Just empty space
The demise and impact of Washington Mutual, while tragic to the staffers and their families, is not comparable to the legacies of the big players in the Washington state banking world [“WaMu’s historic and tragic legacy,” editorial, Nov. 21].
The lead banks mentioned in your editorial, Seafirst and Rainier, were giants and not just in Seattle but throughout the state. There was not a single community in the state that did not have at least one of the branches of these two homegrown banks. Both banks were involved and influential within our state by a slow, steady growth lasting more than 100 years.
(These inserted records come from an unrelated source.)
Relaxed structures: amorphous SiO2/HfO2 with an oxide layer of 75% V and 25% Ag

Each slab has the added oxide between SiO2 below and HfO2 above. Learned potentials melted, quenched and relaxed it. DFT then relaxed only its middle, for up to 12 steps.

A slab (Ag2Hf24O112Si24V6), relaxed in r2SCAN:
168
Lattice="10.5 0 0 0 10.5 0 0 0 30" pbc="T T F"
O 8.393 4.509 5.274
O 8.244 7.063 5.264
O 7.973 9.884 5.349
O 0.347 5.81 5.485
O 7.394 2.097 5.616
O 5.726 4.216 5.749
O 3.001 4.612 5.778
Si 9.213 5.822 5.801
O 9.852 1.128 5.952
Si 8.248 0.815 6.125
Si 7.237 3.66 6.053
Si 8.273 8.459 6.106
O 0.649 3.451 6.196
Si 1.443 4.853 6.289
O 4.195 2.248 6.385
Si 4.308 3.884 6.473
O 9.821 8.393 6.542
Si 0.405 1.994 6.833
O 1.873 1.411 7.083
O 9.158 5.789 7.427
O 1.326 9.439 7.352
Si 3.43 1.327 7.473
O 7.431 8.527 7.521
O 3.8 10.243 7.577
O 7.784 0.582 7.679
O 7.485 3.846 7.666
O 1.698 5.361 7.819
Si 0.031 8.687 7.945
O 4.382 4.26 8.076
O 3.086 7.684 8.14
O 10.147 2.132 8.228
Si 2.68 9.255 8.2
Si 8.338 4.94 8.524
Si 7.905 9.722 8.559
Si 1.965 6.646 8.758
O 0.535 7.417 8.815
O 3.798 1.893 8.945
O 9.495 9.501 8.889
Si 4.32 3.338 9.458
O 9.387 4.205 9.495
O 7.614 5.932 9.616
Ag 5.463 6.959 9.577
Si 9.875 2.685 9.683
O 2.301 9.636 9.729
O 7.044 9.627 9.916
O 5.749 3.31 10.228
O 2.456 6.238 10.189
O 8.724 1.783 10.352
O 0.718 2.603 10.55
O 3.251 3.853 10.534
Si 7.899 6.074 11.314
Si 2.182 9.668 11.356
O 4.3 7.503 11.513
O 7.829 7.7 11.48
Si 7.363 9.254 11.504
Si 2.792 6.819 11.655
O 1.191 0.333 11.846
Si 6.11 3.612 11.825
O 6.648 5.162 11.857
O 1.821 8.132 11.878
O 3.647 10.018 11.922
Si 8.486 1.56 11.953
Si 0.887 1.934 12.023
O 9.216 5.58 12.053
O 8.277 10.447 12.106
Si 3.185 3.909 12.17
O 7.202 2.5 12.296
O 6.058 9.26 12.418
Si 4.543 8.833 12.548
O 4.708 3.574 12.649
O 2.817 5.473 12.551
O 9.888 1.978 12.695
O 2.126 2.769 12.669
V 9.593 5.254 13.883
O 3.983 8.248 13.906
O 0.57 4.658 13.968
O 4.745 0.67 14.337
O 8.512 4.103 14.542
O 9.535 6.612 14.943
O 6.651 2.38 15.222
V 5.833 0.937 15.487
O 1.742 7.405 15.526
V 3.365 7.85 15.534
O 7.107 10.13 15.46
O 4.324 6.605 16.104
O 9.857 9.15 16.31
O 8.97 1.408 16.381
Hf 8.022 3.463 16.42
Ag 1.429 10.256 16.401
O 3.571 9.25 16.477
V 8.539 10.273 16.494
Hf 0.057 6.837 16.711
O 6.625 4.729 16.854
O 9.638 4.705 17
O 5.088 1.21 17.089
Hf 5.431 5.999 17.769
O 1.314 5.793 17.94
O 8.007 9.864 18.057
O 1.742 8.38 18.198
O 7.232 2.316 18.309
O 0.5 0.322 18.411
O 9.602 7.368 18.389
O 5.019 7.907 18.419
Hf 3.579 9.298 18.633
V 5.693 1.645 18.718
Hf 0.061 4.307 18.768
O 3.942 5.549 19.033
O 2.88 0.689 19.075
Hf 9.858 9.33 19.128
O 10.135 2.426 19.194
O 4.675 2.85 19.229
O 5.431 10.399 19.23
O 6.726 6.382 19.307
O 1.938 3.272 19.364
V 1.389 1.504 19.451
O 8.61 4.357 19.622
Hf 1.67 6.941 19.66
O 8.857 0.431 20.161
O 0.102 5.671 20.26
Hf 8.553 6.384 20.256
O 3.28 8.097 20.265
Hf 8.45 2.449 20.355
O 8.452 8.461 20.437
Hf 7.06 9.991 20.437
Hf 4.981 6.978 20.486
Hf 3.614 4.059 20.555
O 0.614 8.558 20.582
O 6.554 1.563 20.684
O 5.294 5.04 21.036
O 1.148 1.214 21.055
O 2.385 5.517 21.215
O 6.012 8.46 21.286
O 7.638 5.898 21.947
O 9.376 2.74 22.203
O 9.931 6.858 22.237
O 4.311 3.27 22.481
O 6.839 3.336 22.6
O 4.378 6.74 22.605
Hf 0.236 8.8 22.555
O 4.328 10.391 22.641
O 6.941 10.389 22.59
O 9.649 10.493 22.619
O 1.556 3.363 22.824
Hf 0.887 5.359 22.806
Hf 5.818 1.617 22.977
Hf 5.924 5.15 23.007
Hf 0.486 1.561 23.084
O 1.628 10.204 23.148
Hf 5.725 8.83 23.319
O 1.65 7.308 23.354
Hf 8.499 6.572 23.678
O 6.524 7.099 23.808
Hf 8.411 3.264 24.002
O 9.803 4.996 24.014
Hf 3.104 3.366 24.126
O 9.238 8.471 24.117
Hf 8.278 10.45 24.155
Hf 3.204 0.086 24.287
Hf 3.344 6.713 24.263
O 4.451 1.687 24.517
O 7.172 1.703 24.485
O 7.373 4.938 24.504
O 4.529 4.978 24.526
O 9.647 1.62 24.636
O 2.075 5.122 24.568
O 1.973 1.696 24.689
O 3.905 8.668 24.712
O 6.662 9.507 24.894

A slab (Ag2Hf24O112Si24V6), relaxed in r2SCAN:
168
Lattice="10.5 0 0 0 10.5 0 0 0 30" pbc="T T F"
O 4.413 2.258 5.377
O 3.94 5.146 5.427
O 2.058 3.404 5.566
O 4.41 7.723 5.681
O 2.868 0.084 5.838
O 1.858 6.798 5.837
O 5.436 10.142 5.769
Si 3.628 3.621 5.911
O 9.622 7.086 5.885
O 7.02 7.79 6.043
Si 4.308 0.776 6.126
O 0.536 1.276 6.075
Si 3.434 6.524 6.163
Si 5.616 8.594 6.332
O 0.703 9.109 6.256
O 10.113 3.799 6.407
Si 0.883 2.815 6.495
O 7.891 5.193 6.516
Si 0.564 7.515 6.513
Si 8.194 6.815 6.637
Si 1.424 10.497 6.574
O 8.135 2.381 7.228
Si 8.693 3.921 7.18
O 3.928 3.719 7.5
O 4.317 1.161 7.718
O 3.536 6.479 7.773
O 5.439 8.671 7.949
O 1.507 2.741 8.011
O 0.491 7.145 8.11
O 1.609 0.13 8.196
O 6.822 0.281 8.246
O 8.406 7.182 8.217
Si 7.302 1.797 8.512
Si 4.563 2.6 8.455
O 6.127 2.892 8.552
O 8.848 4.271 8.741
Si 1.221 1.483 8.999
Si 6.03 9.64 9.1
O 10.136 1.553 9.205
Si 9.74 7.282 9.156
Si 3.643 6.544 9.356
O 5.221 6.576 9.839
O 9.824 8.734 9.876
O 4.08 2.673 9.964
O 2.755 7.766 10.005
O 7.817 1.708 10.059
O 3.032 5.213 10.06
O 7.063 8.948 10.132
O 4.816 10.143 10.063
Si 8.819 4.689 10.293
O 9.689 6.093 10.295
O 1.869 1.572 10.481
Si 9.341 1.797 10.587
O 7.298 5.025 10.78
O 9.462 3.377 11.086
Si 6.018 5.967 11.141
Si 3.166 2.241 11.203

They were deeply involved in both business and community support everywhere they were located.
And while the administrative and executive functions have long since disappeared, the branches and many of the ex-Rainier and Seafirst people are still here and still contributing.
WaMu, on the other hand, was a puny little S&L [savings and loan] with a small staff and little or no wide-reaching community impact. That is, up until 15 or so years ago when they went on an acquisition spree fueled by greed and managed under a cloak of avarice.
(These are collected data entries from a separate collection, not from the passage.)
Relaxed structures from a DFT study of Cr(CO)6 adsorbed on bare cubic TaN(100), distorted

They can include metastable forms and reference structures, such as a clean host or a free molecule. Learned potentials proposed many of the starting structures, and made any amorphous part.

A slab (6 C, 1 Cr, 48 N, 6 O and 48 Ta atoms), relaxed in r2SCAN+rVV10 with the first 32 atoms held:
109
Lattice="12.4087 0 0 0 12.4087 0 0 0 26" pbc="T T F"
N 0 0 5
N 3.102 0 5
N 6.204 0 5
N 9.306 0 5
Ta 1.551 1.551 5
Ta 4.653 1.551 5
Ta 7.755 1.551 5
Ta 10.858 1.551 5
N 0 3.102 5
N 3.102 3.102 5
N 6.204 3.102 5
N 9.306 3.102 5
Ta 1.551 4.653 5
Ta 4.653 4.653 5
Ta 7.755 4.653 5
Ta 10.858 4.653 5
N 0 6.204 5
N 3.102 6.204 5
N 6.204 6.204 5
N 9.306 6.204 5
Ta 1.551 7.755 5
Ta 4.653 7.755 5
Ta 7.755 7.755 5
Ta 10.858 7.755 5
N 0 9.306 5
N 3.102 9.306 5
N 6.204 9.306 5
N 9.306 9.306 5
Ta 1.551 10.858 5
Ta 4.653 10.858 5
Ta 7.755 10.858 5
Ta 10.858 10.858 5
N 10.962 7.561 7.042
N 4.655 1.354 7.107
N 10.807 1.394 7.112
N 1.565 1.715 7.141
N 7.779 1.753 7.123
Ta 3.295 3.071 7.123
Ta 9.49 3.131 7.122
N 1.607 4.444 7.123
N 7.782 4.558 7.13
N 4.61 4.814 7.114
N 10.862 4.856 7.11
Ta 2.944 6.21 7.145
N 4.616 7.602 7.111
N 7.699 7.894 7.132
N 1.565 7.953 7.1
Ta 3.294 9.328 7.122
N 1.562 10.679 7.133
N 7.791 10.652 7.096
N 10.779 10.981 7.1
N 4.643 11.058 7.099
Ta 2.917 12.399 7.133
Ta 6.066 3.13 7.212
Ta 12.292 3.101 7.219
Ta 9.185 6.283 7.162
Ta 9.468 9.213 7.152
Ta 6.062 9.288 7.174
Ta 12.275 9.31 7.233
Ta 0.072 12.398 7.207
Ta 6.338 12.4 7.241
Ta 9.127 12.398 7.153
Ta 0.173 6.191 7.251
Ta 6.261 6.225 7.374
Ta 1.421 1.442 9.247
Ta 4.734 1.549 9.191
Ta 7.692 1.464 9.211
Ta 10.991 1.478 9.228
Ta 10.944 4.578 9.198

All of that growth occurred outside of Washington state. Even though WaMu located the executive offices and administrative support in Seattle, it was really an out-of-state bank. Less than 15 percent of the branch network and customer base was located in Washington. The bank’s primary banking charter was issued in California and more than 75 percent of WaMu’s customers were located in California, Texas, Florida and New York.
Many of the staffers located in the Seattle area were from other parts of the country, relocated here during the administrative-staff explosion that occurred in the early part of the decade. Many of those people will be laid off and will return to wherever they came from, caring little if jobs return to Seattle.
So I say to WaMu, good riddance, you’ve been a bad corporate citizen and you’ve broken the hearts of a lot of people who came to expect more. The culture at Seafirst and Rainier was to give back to the community; the culture at WaMu was to increase the value of stock to enrich the shareholders.
The local impact of the demise of corporate WaMu will be negligible, discounting, of course, a lot of empty office space.
— Bill Anderson, Auburn
All in special interests
As Washington Mutual is about to lay off thousands of high-tech employees in Seattle, we see a story in the paper about how there is no smoking gun to support the claims of conspiracy about the failure.
Then I hear about Citigroup being in exactly the same position as Washington Mutual, yet they are given billions by Treasury Secretary Henry Paulson — no FDIC takeover or fire sale of the company like Washington Mutual.
This leads one to wonder why Washington Mutual was seized and Citigroup is allowed to continue. One could speculate that it is acceptable to leave Northwest shareholders with worthless stocks but not Bush family friends, the Saudi Royal Family who are majority shareholders of Citigroup.